Three small girls at a table string beads with deep concentration. They are taking part in a three-day jewelry workshop held at the Heliopolis branch of Diwan bookstore that started last Thursday.

The workshop is supervised by Egyptian artist Magda Abou el-Fetouh, who intervenes only when one of the budding artists asks for help.

“On the first day, I thought I would give them a lecture on how to create jewelry,” explains Magda. “As soon as they understood how to choose the right size of string for a bracelet, ring or necklace, they stopped paying attention and immediately started designing exactly what they wanted.”

Delighted by the creative mood of her “students,” Magda is also surprised by how childred reflects their personalities in the pieces they design.

Indicating an eccentric-looking bracelet made entirely of long and pointy beads, Magda asks the bracelet’s creator about her choice of material. The child responds spontaneously: “I like it wild.”

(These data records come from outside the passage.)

Simulation summary

At the r2SCAN on HSE06 geometries level, Sb substituting for N in wurtzite gallium nitride (P63mc) (charge +1, spin 1/2, about C1 symmetry, nucleus: Ga with 3 N at 1.92 to 1.94 Å and 1 Sb at 2.41 Å, 2.41 Å from the atom with the most spin) shows a C_Q(⁶⁹Ga) of 17.3 MHz and a local spin population from Voronoi analysis of 0.016 electrons. According to PBEsol on HSE06 geometries, As substituting for O in beta-gallium(III) oxide (charge +2, spin 1/2, on the O site with 3 Ga at a mean 1.91 Å, about C1 symmetry, nucleus: Ga with 5 O at 1.91 to 2.07 Å and 1 As at 2.48 Å, 2.48 Å from the atom with the most spin) (remark: this charge is never the stable one) has a C_Q(⁶⁹Ga) of -11.0 MHz and a local spin population from Voronoi analysis of 0.061 electrons. At the PBEsol on HSE06 geometries level, the vacancy-W pair (Va_Ga–W_In) in IGZO (P2/m) (Ga and Zn ordered in rows, charge +2, spin 1, on the In site with 6 O at a mean 2.19 Å, about C1 symmetry, nucleus: Ga with 5 O at 1.86 to 2.17 Å, 4.01 Å from the atom with the most spin) shows a C_Q(⁶⁹Ga) of -11.6 MHz and a local spin population from Voronoi analysis of -0.007 electrons. According to DD-PBE0 on HSE06 geometries, the Ga-C pair (Ga_Si–C_Si) in alpha-quartz silica (charge 0, spin 1/2, about C1 symmetry, nucleus: Ga with 4 O at 1.77 to 1.95 Å, part of the defect, 3.55 Å from the atom with the most spin) has a C_Q(⁶⁹Ga) of 54.3 MHz and a local spin population from Voronoi analysis of 0.000 electrons.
B3LYP gives CdZn3S2Te2 [P3m1] a calculated band gap of 0.84 eV. rev-vdW-DF2 predicts that a two-dimensional (2D) nanosheet of Si has a cell parameter a of 3.898 Å, an average distance from each atom to its closest neighbor of 2.250 Å and a separation of the outermost nuclei along the surface normal of 0.000 Å.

HSE06 hybrid DFT run on SnMn2S3 in P-3m1 finished: calculated band gap = 1.4 eV
DD-r2SCANH with spin-orbit coupling run on La2NBr3 in Ibam finished: calculated band gap = 4.9 eV
HSE06 hybrid DFT run on AlGeS3 in R-3 finished: calculated band gap = 2.8 eV
HSE06 hybrid DFT run on PNO4 in P21/c finished: calculated band gap = 3.9 eV
HSE06 hybrid DFT run on TlSbSe2 in R-3m finished: calculated band gap = 0.2 eV [lab value: TlSbSe2 (monoclinic, P21): band gap = 0.82 eV (single crystal)]
HSE06 hybrid DFT run on URh2O6 in P-31m finished: calculated band gap = 1.6 eV
HSE06 hybrid DFT run on Cs3SiS3 in C2/m finished: calculated band gap = 3.4 eV
HSE06 hybrid DFT run on Sn3Te2I2 in R-3m finished: calculated band gap = 0.9 eV
HSE06+D3 run on InBiSe3 in R-3m, nonmagnetic calculation finished: calculated band gap = 0.9 eV [lab value: InBiSe3 (alloy, R-3m): band gap = 0.85 eV (film, optical)]
HSE06 hybrid DFT run on BiO(NO3) in Aem2 finished: calculated band gap = 4.2 eV
HSE06 hybrid DFT run on Sn3O4 in C2/m finished: calculated band gap = 1.9 eV [lab value: Sn3O4 (phase not stated): band gap = 2.9 eV (approximate value)]
r2SCAN meta-GGA run on GaLiTeCl2 in Pmn21 finished: calculated band gap = 2.7 eV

Simulation summary

Formula & Space group & System & Theory & Remark & Result \\
\hline
orthorhombic ordered Hf$_{0.5}$Ti$_{0.5}$Si & Pmn2$_1$ & (100) face, 7.4 Å film & rSCAN & - & mean density of states in a window of roughly ±0.2 eV centred on E$_F$ 0.531 states/eV per atom \\
ZrTiNbN3 & Imm2 & (010) surface, 8.9 Å film & DFT (PBEsol) & doubtful & mean density of states in a window of roughly ±0.2 eV centred on E$_F$ 0.500 states/eV per atom \\
Ta$_2$C & - & film with its surfaces parallel to the (10$\bar{1}$0) planes, about 8 Å thick & DFT (PBEsol) & - & mean density of states in a window of roughly ±0.2 eV centred on E$_F$ 0.822 states/eV per atom \\
NbN & - & film with its surfaces parallel to the (10$\bar{1}$0) planes, about 10 Å thick, with Mo for the outermost Nb & r2SCAN meta-GGA & - & mean density of states in a window of roughly ±0.2 eV centred on E$_F$ 0.245 states/eV per atom; spin polarization near E$_F$ 18.51 %; largest atomic spin magnetic moment 1.176 Bohr magnetons \\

{"formula": "γ-ZrH", "xc": "r²SCAN", "mean interband ε″ (800–2500 nm)": 23}
{"formula": "CrInAsO6", "sg": "P4_2nm, No. 102", "xc": "r²SCAN+U", "average net Bader charge per In atom [e]": 2.05, "average net Bader charge per Cr atom [e]": 2.10, "average net Bader charge per As atom [e]": 2.89, "average net Bader charge per O atom [e]": -1.17}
When RbK2LaCl6 (R3) (+3% uniaxial strain along [0001]) is calculated with DFT-r2SCAN, the mean atomic volume is 36.5 Å³ per atom.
First-principles data

Sn2Hf (Cmcm) was studied in DFT-PBEsol, where its V/N equals 22.1 Å³ per atom. Sc2Hg2Au2TeS5 (P1) was studied in r²SCAN+SOC, where its conduction-band effective mass equals 0.83 m0. Within BEEF-vdW, nitrogen (P63/mmc) ([11-20] axis strained uniaxially by +4.5%) is found to have a V/N of 22.2 Å³ per atom. SnGe5 (Imm2) (+4.5% (010) biaxial strain) was studied in DFT-PBEsol (remark: without LO-TO splitting), where its highest Γ-point phonon frequency equals 254 cm⁻¹. Within DFT-PBEsol, BiAuOS (Cmme) is found to have a formation energy per atom of -0.66 eV atom⁻¹. PtCa2H4 (I4/mmm) was studied in DFT-PBEsol, where its V/N equals 11.7 Å³ per atom. Within DFT-PBEsol, Ru2NiAl3 (P-3m1) (at 7.5 GPa) (remark: without LO-TO splitting) is found to have a highest Γ-point phonon frequency of 385 cm⁻¹. Within DFT (LDA), SnIn (P4/mmm) ([100] axis strained uniaxially by +1%) (remark: doubtful: the k-mesh, or the interpolation on it, may be too coarse; without LO-TO splitting) is found to have a highest Γ-point phonon frequency of 93 cm⁻¹. Within MS1, CuAgSr2As2 (P-6m2) is found to have a formation energy per atom of -0.82 eV atom⁻¹. ZrLaSi3 (P63/mmc) was studied in DFT-PBEsol, where its DOS near EF (about ±0.2 eV) equals 0.249 states/eV per atom, its Hill shear modulus equals 68.96 GPa, its Young's modulus E in the Hill approximation equals 169.8 GPa, its elastic stiffness constant C11 equals 214.6 GPa, its elastic stiffness constant C12 equals 75.54 GPa and its elastic stiffness constant C13 equals 48.62 GPa. Li4KCs3O4 (P1) was studied in evGW@r²SCAN, where its theoretical band gap equals 3.82 eV. Within MACE-MPA-0 (machine-learned potential), germanium ditelluride (Pbcn) is found to have a highest phonon frequency at q = 0 for the cell used in the calculation of 136.8 cm⁻¹. Pb2Sn2SeS2Te (Pmmm) was studied in DFT (LDA), where its formation energy per atom equals -0.42 eV atom⁻¹. SrBa3Na4As4 (P-43m) was studied in hybrid DFT (HSE06), where its theoretical band gap equals 1.52 eV. MoAgPt (I4mm) was studied in PET-OMAD-S (machine-learned potential), where its lowest zone-center optical phonon frequency (negative if imaginary) equals 102.1 cm⁻¹. Within hybrid DFT (HSE06), SnMnBa (P4/nmm) is found to have a formation energy per atom of -0.57 eV atom⁻¹. Within r²SCAN0, Sn7S2Se2Te3 (C2/m) (remark: doubtful: the k-mesh, or the interpolation on it, may be too coarse) is found to have a theoretical Eg (direct) of 0.595 eV. Within DFT (r2SCAN), α-rubidium azide (I4/mcm) is found to have a theoretical band gap of 4.70 eV. Within PET-MAD-S 1.6 (machine-learned potential), Mg2SrAs2 (I4/mmm) is found to have a V/N of 24.4 Å³ per atom. Within DFT-PBEsol, aluminum diboride (P6/mmm) ([0001] axis strained uniaxially by -0.5%) is found to have a V/N of 8.4 Å³ per atom. Within PBEsol+D3(BJ), InAlNa2H8 (Amm2) is found to have a conduction-band effective mass of 0.66 m0. GeSc2Te4 (R3m) was studied in r²SCAN+rVV10, where its V/N equals 29.6 Å³ per atom. GaAlSc4N2 (P-6m2) was studied in DFT (r2SCAN), where its DOS near EF (about ±0.2 eV) equals 0.522 states/eV per atom. Within PBEsol+SOC, Ga2RhRu (P4/mmm) is found to have a theoretical band gap of 0.00 eV.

Computed values

At the DFT-LDA level, PdNiTe4 (P2/m) shows a minimum optical phonon frequency ω_min at the Γ point (imaginary modes negative) of 84.95 cm-1. According to r2SCAN meta-GGA, La3ZnIn2 (#123) (+0.75% biaxial strain in the (001) plane) has a minimum optical phonon frequency ω_min at the Γ point (imaginary modes negative) of 59.16 cm-1.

DFT results

Task: estimate the PBEsol result for tetragonal Hf2NbCN2 [I4mm].
Answer: minimum optical phonon frequency ω_min at the Γ point (imaginary modes negative) 129.2 1/cm

Task: estimate the r2SCAN result for triclinic La-Pd-In compound LaPd8In2 [P-1].
Answer: cell volume per atom 17.2 A^3/atom

Q: What does LDA give for Te substituting for Bi (5-fold site) in BiAt [C2/m] (1 in 12) (remark: doubtful: the moment doesn't fit the electron count, so bands are partly filled on this k-mesh)?
A: The cell spin magnetic moment is 0.736 μB and the largest atomic spin magnetic moment is 0.378 μB.

Task: estimate the HSE06 result for a substitutional cobalt impurity at the magnesium site in wurtzite MgTe [P63mc] (1-in-24 replacement).
Answer: theoretical maximum bandgap in the neighbourhood of the Fermi energy 2.878 eV, theoretical energy gap between occupied and unoccupied states 2.878 eV, cell spin magnetic moment 3 μB and largest atomic spin magnetic moment 2.638 μB
As measured, undoped MgTe (β, wurtzite, P63mc) has a band gap of 3.49 eV (direct).

Task: estimate the MS-B86bl result for orthorhombic CsRbAuP (cesium rubidium gold phosphide) [Ama2] (remark: doubtful: it includes the strain energy of another functional's geometry).
Answer: E_f -0.43 eV atom⁻¹

Q: What does PBEsol give for a substitutional tin impurity at the bismuth site (14-fold site) in tetragonal Sr8Bi4OF2 [I4/mmm] (1-in-8 replacement)?
A: The theoretical maximum bandgap in the neighbourhood of the Fermi energy is 0.453 eV and the theoretical energy gap between occupied and unoccupied states is 0.000 eV.

Task: estimate the HSE06 result for tetragonal Sc-Au-Ag compound Sc2AuAg3 [P4mm].
Answer: theoretical VBM–CBM gap 0.00 eV

Q: What does SG4 give for the tetragonal CaCu2GeS4(100) surface [I-42m] (film thickness 14.5 Å) (remark: doubtful: it includes the strain energy of another functional's geometry)?
A: The E_surf is 0.68 J m⁻².

Q: What does PET-OMAD-S (machine-learned potential) give for orthorhombic Ti2PdSiGe [Pmc21]?
A: The cell volume per atom is 15.0 A^3/atom.

Q: What does PBEsol give for the trigonal ordered Hf0.25Ti0.75As0.5P0.5(11-20) surface [P3m1] (film thickness 3.6 Å)?
A: The theoretical VBM–CBM gap is 0.00 eV.

Task: estimate the r2SCAN result for the (001) surface of NiCu [C2/m] (11.5 Å film) (remark: doubtful).
Answer: electron work function 4.32 eV

Q: What does r2SCAN+SOC give for the (001) surface of Zr4CuSe4S4 [F-43m] (10.4 Å film)?
A: The electronic DOS in a window of about ±0.2 eV centered on the Fermi energy is 0.303 states/eV per atom.

Task: estimate the OFR2 result for IrSn [P-3m1].
Answer: electronic DOS in a window of about ±0.4 eV centered on the Fermi energy 0.426 states/eV per atom

Task: estimate the PET-OMat-S (machine-learned potential) result for a substitutional gadolinium impurity at the titanium site in tetragonal Ti2C (titanium carbide) [I41/amd] (1-in-16 replacement).
Answer: substitution energy E_sub 1.66 eV

Task: estimate the GAM result for hexagonal MgCdZnSe3 (magnesium cadmium zinc selenide) [P63mc].
Answer: electron effective mass m* 0.12 m_e

Task: estimate the r2SCAN result for MnGe4Se5 [I4].
Answer: magnetization M 0.50 μB/atom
DFT results

According to r²SCAN+rVV10, rock-salt YN (Fm-3m) has a work of adhesion to Cu(001) by r2SCAN+rVV10 of 1.84 J/m². According to r²SCAN+rVV10, HfN5Y4 (#12) (partner: Cu(001), face: (1 0 1)) has a work of adhesion to Cu(001) by r2SCAN+rVV10 of 2.01 J/m². According to r²SCAN+rVV10, YThN2 (P4/mmm) has a work of adhesion to Cu(001) by r2SCAN+rVV10 of 2.20 J/m² and a wetting ratio with Cu(001) by r2SCAN+rVV10 of 0.54. According to r²SCAN+rVV10, Al6LiTi (#123) has a work of adhesion to Cu(001) by r2SCAN+rVV10 of 3.28 J/m² and a wetting ratio with Cu(001) by r2SCAN+rVV10 of 0.802. According to r²SCAN+rVV10, Al4Ge2PdY (#166) (partner: Cu(001), face: (0 0 1)) has a work of adhesion to Cu(001) by r2SCAN+rVV10 of 2.71 J/m² and a wetting ratio with Cu(001) by r2SCAN+rVV10 of 0.663. At the r²SCAN+rVV10 level, GaNiZr (#189) (partner: Cu(001)) shows a work of adhesion to Cu(001) by r2SCAN+rVV10 of 3.91 J/m².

Other kids are more drawn to symmetry, or opt for a careful choice of colors, reproducing patterns. “I don’t like to interfere or guide their choice of colors because to me, it interrupts a process of creation that is vital,” explains Magda, who is carefully re-stringing the beads from a necklace that has fallen apart.

The girls alternate between periods of intense creation that monopolize all their attention, and joyful moments that consist of inadvertently dropping beads on the floor and looking for them, crawling around and shrieking with fun.

Kenzi, ten, says she will have ten days of holidays soon and hopes to come to the workshop every day. Hearing this statement, Magda raises an eyebrow. She would like to hold the workshops more regularly, but only on a monthly basis. “I can imagine organizing jewelry and also painting workshops once a month, but I also need to keep time for myself and my own creations.”

“I am also considering having an advanced jewelry class for these students,” she says, watching the young girls delicately picking beads from their plates, “because they really have talent.”  

Leila matches colors for the jewelry set she is finishing. With an impish smile she explains that her next creation will be purple “because this is my mum’s favorite color.” She grabs my finger to measure the right size of string.

Particularly astonishing is Soheil, a four-and-a-half-year-old boy who has designed a necklace and bracelet for his girlfriend. “He came to accomplish this mission, picked his girlfriend’s favorite colors, pink and turquoise, and refused to thread a single bead for anyone else!” Magda says.

Christina, a seven-year-old brunette is calmly finishing a bracelet. “I knew how to do necklaces already, but I never made a ring before and it’s really nice,” she says, blushing slightly.

When the moms came to pick up their children at the end of the second day, Magda says they inquired about adult classes and started “helping” their kids out with the beads. “They wanted to play too,” she says.

The three-day workshop costs LE185 and Magda hopes to offer it again soon, not only for the benefit of the children, but also for herself: “Children always bring a new mood and new dynamism, two qualities essential for an artist.”